Katherine Jordan '15 Serves on Executive Committee of Japanese-American Conference

July 15, 2013

Katherine Jordan ’15 will represent the United States this summer at the 65th Japan-America Student Conference in Kyoto from July 29 through August 24. The Japan-America Student Conference (JASC) is the oldest exchange program of its kind, according to its website. It began in 1934 when Japanese students invited a group of their American peers to Japan in order to build relationships and discuss important issues of the day. This conference alternated between the host countries until World War II; once the war was over, the conference resumed. Distinguished alumni include Kiichi Miyazawa, former prime minister of Japan, and former U.S. Secretary of State Henry Kissinger.

According to the JASC website:

An equal number of students from the U.S. and Japan are competitively selected each year to spend one summer month together, studying and analyzing Japan-U.S. relations while visiting four diverse regions in the host country. JASC alternates its host country every year, emphasizing the personal connections between two distinct cultures gathered together in one place. The Japan-U.S. relationship is longstanding, but each JASC is innovative and new. By exploring this relationship on multiple levels (e.g., politics, trade, culture, news media), students gain knowledge and confidence to discuss, debate, and co-create bilateral and international relations.

“Japanese is hard to learn, because it's so different from any other language I've learned, but it's absolutely fascinating to study,” said Jordan, who began her language study during her first year at Wellesley. She double majors in Japanese language and literature and French. “Everything we take for granted in Western languages—having spaces between words, basic sentence structure, verb conjugation—is turned upside down. That's actually part of why I wanted to learn Japanese, I wanted to learn something completely different from anything I've ever known.”

Jordan attended her first JASC in the United States last summer after hearing about it through Wellesley’s Japan Club. “This conference really opened my eyes to how much fun it was to sit down with my peers and debate complex issues,” she said, “whether we were talking about the presence of Zainichi Koreans in Japan and the discrimination they face or how a country develops a national identity.”

She returns to JASC this year as a member of the executive committee, a small group of students elected at the end of the previous conference. As a member of the executive committee, Jordan helped plan the conference. Her responsibilities included organizing the week-long stay in Tokyo, buying supplies, coordinating transportation, and planning the Social Minorities and Discrimination Roundtable with her Japanese counterpart.

“Roundtables are special because they take some topic that currently interests both the U.S. and Japan and then shows you each country's point of view. Each roundtable is composed of five American delegates and five Japanese delegates, so the conversation as you talk about these issues can get really intense, since each side comes from a different background and has a different perspective,” Jordan said. She is particularly looking forward to the discussion topic of her roundtable this year.

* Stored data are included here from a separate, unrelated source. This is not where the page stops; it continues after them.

Simulation summary

isolated Rh adatom at an Ag-alloyed A-type step edge on Rh(111) (Ag in alternate edge sites) by transition-state theory on RPBE with PBEsol's prefactor (remark: the same calculation in r2SCAN+rVV10 missed its lab check on barriers; the adatom is metastable, as it's lower once it enters or rearranges the surface; the added element's arrangement is assumed) → single-path rate of terrace migration by hopping at 25 °C 2.4e+09 s⁻¹, single-path rate of terrace migration by hopping at 100 °C 9.7e+09 s⁻¹, single-path rate of terrace migration by hopping at 250 °C 4.7e+10 s⁻¹, single-path rate of terrace migration by hopping at 400 °C 1.1e+11 s⁻¹
a single Cu adatom at a close-packed step, with Ta in every second site of its edge, of Cu(100) by transition-state theory on PBEsol (remark: the same calculation in r2SCAN+rVV10 missed its lab check on barriers; the added element's arrangement is assumed) → single-path rate of terrace migration by hopping at 25 °C 10 s⁻¹, single-path rate of terrace migration by hopping at 100 °C 2100 s⁻¹, single-path rate of terrace migration by hopping at 250 °C 950000 s⁻¹, single-path rate of terrace migration by hopping at 400 °C 2.8e+07 s⁻¹
a single Ni adatom at an A step (with a square microfacet) of Ru(0001) by transition-state theory on PBEsol (remark: the same calculation in r2SCAN+rVV10 missed its lab check on barriers) → single-path rate of terrace migration by hopping at 25 °C 1.6e+07 s⁻¹, single-path rate of terrace migration by hopping at 100 °C 1.9e+08 s⁻¹, single-path rate of terrace migration by hopping at 250 °C 3.2e+09 s⁻¹, single-path rate of terrace migration by hopping at 400 °C 1.5e+10 s⁻¹
lone Cu adatom on stepped Al(111) at the B step (triangular microfacet) by transition-state theory on r²SCAN+rVV10 (remark: this method missed its lab check on barriers; only a scale, as the barrier is under 3 kT) → single-path rate of terrace migration by hopping at 25 °C 5.6e+11 s⁻¹, single-path rate of terrace migration by hopping at 100 °C 7.6e+11 s⁻¹, single-path rate of terrace migration by hopping at 250 °C 1.1e+12 s⁻¹, single-path rate of terrace migration by hopping at 400 °C 1.3e+12 s⁻¹
isolated gold adatom at a B step on Au(111) by transition-state theory on PBEsol with r²SCAN+rVV10's prefactor (remark: the same calculation in r2SCAN+rVV10 missed its lab check on barriers) → single-path rate of terrace migration by hopping at 25 °C 1.3e+10 s⁻¹, single-path rate of terrace migration by hopping at 100 °C 3.3e+10 s⁻¹
Ni monomer at an A step, the kind with square microfacets, on Ni(111) by transition-state theory on r²SCAN+rVV10 with RPBE's prefactor (remark: this method missed its lab check on barriers) → single-path rate of terrace migration by hopping at 25 °C 1.5e+10 s⁻¹, single-path rate of terrace migration by hopping at 100 °C 4e+10 s⁻¹
a single Al adatom at a B step (with a triangular microfacet) of Co(0001) by transition-state theory on RPBE (remark: the same calculation in r2SCAN+rVV10 missed its lab check on barriers; only a scale, as the barrier is under 3 kT) → single-path rate of terrace migration by hopping at 25 °C 3.3e+11 s⁻¹, single-path rate of terrace migration by hopping at 100 °C 4.8e+11 s⁻¹, single-path rate of terrace migration by hopping at 250 °C 7.4e+11 s⁻¹, single-path rate of terrace migration by hopping at 400 °C 9.5e+11 s⁻¹
single Ru adatom at an A step (with a square microfacet) of Ir(111) by transition-state theory on PBEsol with r²SCAN+rVV10's prefactor (remark: the same calculation in r2SCAN+rVV10 missed its lab check on barriers; functionals disagree on its spin) → single-path rate of terrace migration by hopping at 25 °C 560000 s⁻¹, single-path rate of terrace migration by hopping at 100 °C 1.2e+07 s⁻¹, single-path rate of terrace migration by hopping at 250 °C 4e+08 s⁻¹, single-path rate of terrace migration by hopping at 400 °C 2.8e+09 s⁻¹
single Mo adatom at a close-packed step on Mo(110) with Si in every other edge site by transition-state theory on r²SCAN+rVV10 (remark: this method missed its lab check on barriers; the adatom is metastable, as it's lower once it enters or rearranges the surface; the slab's magnetism may be an artefact; the added element's arrangement is assumed) → single-path rate of terrace migration by hopping at 25 °C 58 s⁻¹, single-path rate of terrace migration by hopping at 100 °C 7600 s⁻¹, single-path rate of terrace migration by hopping at 250 °C 2e+06 s⁻¹, single-path rate of terrace migration by hopping at 400 °C 4.3e+07 s⁻¹
single Cu adatom at a close-packed step on the Ag(100) surface by transition-state theory on PBEsol with r²SCAN+rVV10's prefactor (remark: the same calculation in r2SCAN+rVV10 missed its lab check on barriers) → single-path rate of terrace migration by hopping at 25 °C 5.6 s⁻¹, single-path rate of terrace migration by hopping at 100 °C 1300 s⁻¹, single-path rate of terrace migration by hopping at 250 °C 670000 s⁻¹, single-path rate of terrace migration by hopping at 400 °C 2.1e+07 s⁻¹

## 1T-TaTe₂ (P3̄m1)
r²SCAN+rVV10 results
calculated electronic band gap: 0.0 eV
experimental value: TaTe2 (C2/m): band gap = 0 eV (metallic, no gap)

## Ge₂PbC₃ (P3m1), -2.25% strain applied along the [0001] axis
r²SCAN results
calculated electronic band gap: 0.0 eV

## ZrTaC₂ (R3̄m), +4.5% shear deformation between [11̄00] and [0001]
LDA results
calculated electronic band gap: 0.0 eV

## Al₄TeSeS₂ (P3m1)
HSE06+D3(BJ) results
calculated electronic band gap: 1.0 eV

## Ba₂SnGeS₄, two-dimensional crystal
PBEsol results
calculated electronic band gap: 0.5 eV

## KSnP (P6₃mc)
PBEsol results
calculated electronic band gap: 0.9 eV

## ordered GaSe₀.₅S₀.₅ (P6̄m2)
GW (G0W0 from PBE) results
calculated electronic band gap: 2.0 eV

## ordered Ge₁.₅Si₁.₅N₄ (C2)
HSE06@PBE results
calculated electronic band gap: 4.5 eV

## WMoS₃Se (P3m1), -1.5% strain applied along the [0001] axis
HSE06@PBE results
calculated electronic band gap: 1.1 eV

## BiCl₃, two-dimensional crystal, in-plane uniaxial ε = +1.6%, ⊥ shortest lattice translation, other dimensions kept constant
HSE06 results
calculated electronic band gap: 4.2 eV

## ZrW3Si2Ge2 (Pmm2)
optB88-vdW results
calculated electronic band gap: 0.0 eV

## cubic RbSnI₃
B3LYP results
calculated electronic band gap: 1.5 eV

## ordered GaP₀.₅As₀.₅ (P3m1), +3% (0001) biaxial strain, out-of-plane dimension fixed
WC results
calculated electronic band gap: 0.4 eV
experimental value: unstrained GaP0.5As0.5 (alloy, F-43m): band gap = 2.05 eV

## Ta₄WMo₃N₈ (C2/m), (010) biaxial strain, ε = +2.25%
r²SCAN+rVV10 results
calculated electronic band gap: 0.0 eV

## ordered Sn₀.₆₂₅Si₀.₃₇₅ (Cm), +0.75% shear deformation between [010] and [001]
r²SCAN results
calculated electronic band gap: 0.0 eV

## Hf₄Ti₄Si₅ (Cmmm), (001) biaxial strain, ε = -1.5%
WC results
calculated electronic band gap: 0.0 eV

## W₂GeSiO₈ (Pmmm), +6.75% shear deformation between [001] and [100]
PW91 results
calculated electronic band gap: 0.0 eV

## GeBi₂Sb₂Te₇ (P3m1), +1.5% shear deformation between [11̄00] and [0001]
HSE06@PBE results
remark: doubtful: the step to a band edge, which was taken from another method's bands, may not hold here
calculated electronic band gap: 0.5 eV

## YTaO₄ (P4/nbm)
PBEsol results
calculated electronic band gap: 4.2 eV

“What do we think the global and local repercussions of the Supreme Court's recent decision on gay marriage will be? How can Japan as a homogeneous country become more accepting of its minorities? Why do people discriminate? How did it start? How can we stop it without minority groups losing their group identity? There's so much for us to talk about.”

After JASC 2013, Jordan will continue to learn about Japanese culture and language firsthand through studying abroad in Tokyo.